■ **Problem to solve**: According to the text about Friar John Burkhard, in what year did he retire from teaching?

══ Source document

Exploring the Synodal Path
In Conversation with Friar John Burkhard, Part Two
While taught by Vatican II, the ‘sense of the faith’ (sensus fidei) has had little official impact in the Catholic Church. What would the church look like if it took this conciliar teaching to heart?
Friar John Burkhard’s new book, The Sense of the Faith in History: Its Sources, Reception, and Theology, addresses this neglect. He locates the historical roots of the teaching and its emergence at Vatican II, and attempts to help us better understand the ‘sense of the faith’ in the light of other fundamental teachings of the council. Friar John challenges the hierarchical church to invite all the faithful to rightfully participate in the prophetic ministry of the whole church, closely allied with Pope Francis’s call for a more synodal church.
For 18 years, Friar John taught Conventual Franciscan friars, diocesan seminarians, and lay women and men at St. Anthony-on-Hudson Seminary (Rensselaer, New York). After the seminary closed in 1988, he taught for a period of time at St. Peter’s Regional Seminary in Cape Coast, Ghana. Returning from Africa, Friar John joined the faculty at Washington Theological Union, where he remained for 22 years. During summers in the 1990s and 2000s, he taught at St. John’s University (Collegeville, Minnesota), and in a lay education ministry program in the Archdiocese of Washington, DC, called Education for Parish Service, sponsored by the Sisters of Notre Dame de Namur. He retired from teaching in 2012 and now dedicates his time to research, writing, and translating.

════
══ Available data

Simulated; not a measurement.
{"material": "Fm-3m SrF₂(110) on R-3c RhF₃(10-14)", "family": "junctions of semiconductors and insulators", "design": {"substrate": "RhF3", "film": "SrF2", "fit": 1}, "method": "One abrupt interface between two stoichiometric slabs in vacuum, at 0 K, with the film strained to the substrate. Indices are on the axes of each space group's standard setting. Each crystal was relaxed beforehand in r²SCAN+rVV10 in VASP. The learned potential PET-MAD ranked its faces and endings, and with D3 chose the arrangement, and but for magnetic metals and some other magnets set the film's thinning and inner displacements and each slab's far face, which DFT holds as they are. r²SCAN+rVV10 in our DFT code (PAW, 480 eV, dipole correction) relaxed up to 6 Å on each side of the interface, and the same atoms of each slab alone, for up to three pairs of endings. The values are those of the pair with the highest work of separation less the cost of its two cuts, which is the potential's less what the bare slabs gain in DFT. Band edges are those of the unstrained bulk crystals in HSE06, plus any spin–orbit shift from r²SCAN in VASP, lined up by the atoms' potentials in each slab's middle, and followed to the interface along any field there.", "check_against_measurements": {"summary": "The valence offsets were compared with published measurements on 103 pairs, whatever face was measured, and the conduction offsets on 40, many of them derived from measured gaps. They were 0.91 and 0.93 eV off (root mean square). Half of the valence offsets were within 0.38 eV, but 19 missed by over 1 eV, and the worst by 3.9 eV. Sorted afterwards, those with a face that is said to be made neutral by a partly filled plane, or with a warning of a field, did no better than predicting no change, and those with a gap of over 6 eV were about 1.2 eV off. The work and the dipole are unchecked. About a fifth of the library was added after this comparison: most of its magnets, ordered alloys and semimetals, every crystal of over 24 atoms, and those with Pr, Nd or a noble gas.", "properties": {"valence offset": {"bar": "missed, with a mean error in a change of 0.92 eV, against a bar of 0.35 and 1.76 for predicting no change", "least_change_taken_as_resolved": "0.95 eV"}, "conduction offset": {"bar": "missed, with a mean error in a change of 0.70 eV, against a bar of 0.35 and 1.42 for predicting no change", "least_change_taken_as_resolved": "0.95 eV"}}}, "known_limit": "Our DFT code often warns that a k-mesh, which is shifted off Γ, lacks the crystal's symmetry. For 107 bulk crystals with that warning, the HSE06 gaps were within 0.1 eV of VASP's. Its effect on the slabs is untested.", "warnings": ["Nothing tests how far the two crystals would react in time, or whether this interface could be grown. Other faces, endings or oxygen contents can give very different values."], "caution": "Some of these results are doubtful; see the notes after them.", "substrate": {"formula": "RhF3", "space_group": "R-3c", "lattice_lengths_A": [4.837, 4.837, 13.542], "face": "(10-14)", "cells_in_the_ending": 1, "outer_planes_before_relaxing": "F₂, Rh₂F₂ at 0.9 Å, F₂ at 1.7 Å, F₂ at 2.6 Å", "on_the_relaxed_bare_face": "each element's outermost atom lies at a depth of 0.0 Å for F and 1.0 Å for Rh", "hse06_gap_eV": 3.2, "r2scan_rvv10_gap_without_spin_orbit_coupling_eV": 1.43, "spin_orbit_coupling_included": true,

════

■ **Answer space**: 2012